For the attribute age, the probability of achieving high concrete compressive strength would be 66.52% if the low-level amount of age had been utilized in the mixture (<=56 days); the probability of achieving high concrete compressive strength would be 27.68% if the mid-level amount of age had been utilised in the mix (>56 but <=180 days); and the probability of achieving high concrete compressive strength would be 5.80% if the high-level amount of age had been utilised in the mix (>180 days).
For the attribute fineaggregate, the probability of achieving high concrete compressive strength would be 32.59% if the low-level amount of fineaggregate was used in the mix (<=717.8 kg in a meter-cube mixture); the probability of achieving high concrete compressive strength would be 45.98% if the mid-level amount of fineaggregate was used in the mix (>717.8 but <=825.5 kg in a meter-cube mixture); and the probability of achieving high concrete compressive strength would be 21.43% if the high-level amount of fineaggregate was used in the mix (>825.6 kg in a meter-cube mixture).
For the attribute water, the probability of achieving high concrete compressive strength would be 63.84% if the low-level amount of water was used in the mix (<=173.5 kg in a meter-cube mixture); the probability of achieving high concrete compressive strength would be 28.12% if the mid-level amount of water was used in the mix (>173.5 but <=206 kg in a meter-cube mixture); and the probability of achieving high concrete compressive strength would be 8.04% if the high-level amount of water was used in the mix (>206 kg in a meter-cube mixture).

Hypothetical Scenario 6.3.2:what would happen to the concrete compressive strength if low-levels in all components of the mixture were used?
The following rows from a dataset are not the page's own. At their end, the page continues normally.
Output of a DFT surrogate for materials that may not exist (not calculations):

| crystal | space group | system | theory | remark | result |
|---|---|---|---|---|---|
| La3Sc5O12 | Ia-3d | hydrogen at an interstitial site (H_i) | an ML model of the study of a defect (r2SCAN, against HSE06's band edges) | further charges may be stable | defect formation energy at mid-gap under the most favorable growth conditions 0.66 eV |
| Ag2MgSnS4 | I-42m | magnesium-on-silver antisite defect (MgAg), in the growth that favours it most | ML-r2SCAN with HSE06 band edges | further charges may be stable | defect formation energy with EF halfway between the VBM and CBM 0.31 eV |
| MgF2 | Fm-3m | hydrogen at an interstitial site (H_i), in the growth that favours it most | ML-r2SCAN with HSE06 band edges | further charges may be stable | defect formation energy with EF halfway between the VBM and CBM 1.93 eV |
| InAs | F-43m | hydrogen at an interstitial site (H_i) | an ML model of the study of a defect (r2SCAN, against HSE06's band edges) | further charges may be stable | defect formation energy at mid-gap under the most favorable growth conditions 1.36 eV |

Estimates, from a fitted model

# ML-estimated high-frequency dielectric constant
Ni2Ir3O8 is 9.6
Mg3SrSi2 is 14.9
GdBe3F9 is 1.86
Cu2ZnGeS1.89Se2.11 is 7.7
Gd(FeO2)3 is 5.3
Fe0.85Cu0.15Cr2S4 is 12.1
SmBr5O14 is 3.50
Cs2Cu2SeS5 is 4.96
RhBrF4 is 3.84
BaZnSnO4 is 3.50
ZrNBr0.6Cl0.4 is 5.3
P2V2O7 is 3.26
Te0.96S0.04O2 (space group P41212) is 5.1
ZnMn3Te4 is 7.4
GeCl2 (germanium dichloride) is 4.44
Pb0.1Sn0.9Te is 45.3
C2Dy2O7 is 3.26
Mn3Sb6WSe13S is 12.6
NdGeO3 is 4.14
KMgSbO4 is 2.80
SnAg2HgS4 is 7.1
Bi2NiSe4 is 19.4
SmZnPO5 is 3.26
N0.6Na0.4NiO2 (space group #166) is 3.62
Si4Ge2Sb2S is 14.8
Li3(CdO2)2 is 3.77
S0.08Se0.92 (space group P3121) is 8.4
Bi2Ge2SeTe4 is 32.5
Cs3DyI6 is 3.21
SmGe4P12 is 12.0
Cu6Be3Sn3Se4S8 is 7.5
Al0.7In0.3N is 4.68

# A fitted model's guesses for materials that may not exist (not calculations)

Ti3AsN(011) slab [#74] / ML-DFT (r2SCAN) / work function 4.00 eV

Estimates, from a fitted model

ML-estimated highest phonon frequency [cm⁻¹]:
Co2C2Pd, 868
AuLiC2N2, 2255
WCoLa2O6, 696
La5Si2Ge2, 279
Y0.5Bi0.5IS, 317
LiMn1.1Ti0.9O4, 742
LuSmO3, 626
PrNaCs2Cl6, 262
Approximate values from a learned model

ML-RPBE gives the (10-10) surface of La3MoO6Cl3 in P63/m a RPBE adsorption energy of CO of -0.07 eV.
ML-r2SCAN with HSE06 band edges predicts that a H interstitial defect (H_i) in tetragonal LuVO4 in I41/amd (under the most favorable growth conditions for the defect) (remark: further charges may be stable) has a formation energy (E_F = E_g/2) of 0.19 eV.
ML-r2SCAN+rVV10 with HSE06 band edges predicts that the RhTe2–single-layer ZrNCl interface (remark: this method failed a lab check) has a φ_Bn of 0.50 eV.
ML-r2SCAN+D4 gives Nd3GaC3 in Pmma a bulk modulus K of 78 GPa.
ML-r2SCAN+rVV10 predicts that monolayer TiS3 on Rh(110) has an unrelaxed interfacial cleavage energy of 3.07 J/m^2.
ML-r2SCAN+rVV10 with HSE06 band edges predicts that Zn(0001) on Ga2O3(01−12) (corundum structure) has a φ_Bn of 0.91 eV.
ML-r2SCAN predicts that tetragonal Sr2ScAgS2O9 in I4mm has a predicted electronic band gap of 2.85 eV.
ML-r2SCAN predicts that Gd24Ga8O47 in Pm has a shear elastic modulus of 60 GPa.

The results of the predictive analysis (see Figure 10) are presented as follows.

If the counterfactual low-levels of each component was applied in the computational model, there would be 31.83% probability of achieving low concrete compressive strength (<=28.02 MPa); there would be 52.16% probability of achieving mid concrete compressive strength (>28.02 MPa but <=48.79 MPa); there would be 16.01% probability of achieving high concrete compressive strength (>48.79 MPa).

Hypothetical Scenario 6.3.3:what would happen to the concrete compressive strength if a low-level of the amount of water was used, with the rest of the components held constant?

The results of the predictive analysis (see Figure 11) are presented as follows.

If the low-level of the amount of water was applied in the computational model, with the rest of the components in the mixture held constant in accordance with the original dataset, there would be 24.73% probability of achieving low concrete compressive strength (<=28.02 MPa); there would be 41.15% probability of achieving mid concrete compressive strength (>28.02 MPa but <=48.79 MPa); there would be 34.12% probability of achieving high concrete compressive strength (>48.79 MPa).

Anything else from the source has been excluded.